See-Say : Code base for Hint guided learning

Currently we have custom gridworld environment using the MiniGrid framework that trains a reinforcement learning agent using Proximal Policy Optimization (PPO) with Tianshou. The goal of the agent is to collect resources, craft a sword, and find a treasure in the environment.

Overview

The agent operates in a gridworld containing resources (Iron Ore, Silver Ore, Platinum Ore, Gold Ore, Trees), a crafting table, and a chest. The objective of the agent is to collect resources, craft a sword, and then open the chest to find the treasure. The environment is built using MiniGridEnv from MiniGrid, and the agent is trained using the PPO algorithm from Tianshou.

Environment Details

The environment is a 12x12 grid, with the agent starting at a random or specified position.
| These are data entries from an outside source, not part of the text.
Computed values

Formula; Space group; Functional; Bulk modulus [GPa]
Ca5Zn4; #12; r2SCAN; 26
BaPd; Cmcm; r2SCAN; 34
BaCo2Ga6Al3; P6/mmm; r2SCAN; 87
C12H14O16Zn3; #2; r²SCAN+rVV10; 21
YMn2GeC; Cmcm; r2SCAN; 98
Ca2Mg3Au2Ga; #8; r2SCAN; 50
IrTaO4; #109; r2SCAN; 265
Na6Pb3P4S16; #160; r2SCAN; 25
Ca3Be2(HPO4)2(PO4)2·4H2O; P-1; r2SCAN; 57
antarcticite (CaCl2·6H2O); -; r²SCAN+rVV10; 28
ScIrSn; #189; r2SCAN; 134
Sc2Mg2Ag2AuZn; #115; r2SCAN; 85
YRh2GeSi; #107; r2SCAN; 154
BeZnGe2As4; I-42m; r2SCAN; 74
La4Pt3Cu; Pmm2; r2SCAN; 77
Ag3AsO4; #15; r2SCAN; 74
Simulation summary

TeSe3O8 [No. 40], -3% uniaxial strain along [010], other dimensions held / DSH / calculated smallest direct gap 5.957 eV
anatase-type SnO2 [I41/amd] / RPA@r2SCAN / energy relative to the Pnma structure -77.81 meV/atom
BiFrCl6 [No. 148] / SOGGA / elastic constant C33 23.09 GPa / elastic constant C44 2.06 GPa / Poisson's ratio (Hill average) 0.318 / longitudinal speed of sound in a polycrystal 1.677 km/s / transverse speed of sound in a polycrystal 0.867 km/s / elastic Debye temperature 91.77 K
IrN2 [P21/c] / SevenNet-l3i5 (machine-learned potential) / volume 9 Å³ per atom
Rb2SCl4I2 [No. 139] / r2SCAN+D4 / formation energy -1.2 eV per atom
Mg2Cd4Se5Te [No. 156], at 0.5 GPa / r2SCAN+rVV10 / volume 28 Å³ per atom
Sc3Tl2InSe6 [C2/m] / PET-MAD-S 1.6 (machine-learned potential) / bulk modulus 44 GPa
Sn4CuCo [No. 123] / DFT (PBEsol) / volume 20 Å³ per atom
Au3AgPd4 [No. 166] / SevenNet-l3i5 (machine-learned potential) / elastic constant C44 37.00 GPa / highest zone-centre vibration of the computed cell 166.7 cm⁻¹ / energy of mixing from PdAg and PdAu in the R-3m structure -14.79 meV/atom / Poisson's ratio (Hill average) 0.377 / longitudinal speed of sound in a polycrystal 3.791 km/s / transverse speed of sound in a polycrystal 1.682 km/s
BTeF [No. 156] / SOGGA / mean electronic relative permittivity 6.292 / long-wavelength refractive index (mean over directions) 2.508 / birefringence (extraordinary less ordinary index) -1.126
AlCuPdIr [No. 216], -0.5% uniaxial strain along [110] / MACE-MPA-0 (machine-learned potential) / volume 14 Å³ per atom
NiLaSb2 [No. 129], +1% biaxial strain in the (110) plane / DFT-LDA / density of states within about 0.2 eV of the Fermi level 0.653 states/eV per atom
NbAsO5 [No. 85] / DFT-LDA (remark: doubtful: it includes the strain energy of another functional's geometry) / formation energy -2.3 eV per atom
Ca4AsSeSCl [No. 119] / r2SCAN+D3(BJ) (remark: doubtful) / electron effective mass 0.41 electron masses
hexagonal perovskite NiBaO3 / r2SCAN meta-GGA / volume 13 Å³ per atom; vs experiment: volume 13.20 Å³/atom (diffraction)
PtSnHfS6 [No. 156] / r2SCAN+D3(BJ) / electron effective mass 0.53 electron masses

It contains the following objects:

Iron Ore (red)
Silver Ore (grey)
Platinum Ore (purple)
Gold Ore (yellow)
Tree (green)
Chest (purple)
Crafting Table (blue)
Walls

The agent uses LiDAR to detect nearby objects in the environment, and it has an inventory to store collected resources.

Actions

The agent can perform the following actions:

move_forward: Move the agent forward by one step.
turn_left: Rotate the agent 90 degrees to the left.
turn_right: Rotate the agent 90 degrees to the right.
toggle: Interact with objects (collect resources or interact with boxes).
craft_sword: Craft a sword using resources in the inventory.
open_chest: Open the chest to win the game if the agent has crafted a sword.

Observation Space

The observation space consists of:

LiDAR: A grid with 8 beams, each detecting one of the 8 possible objects in the environment.
Inventory: The agent’s inventory containing resources it has collected.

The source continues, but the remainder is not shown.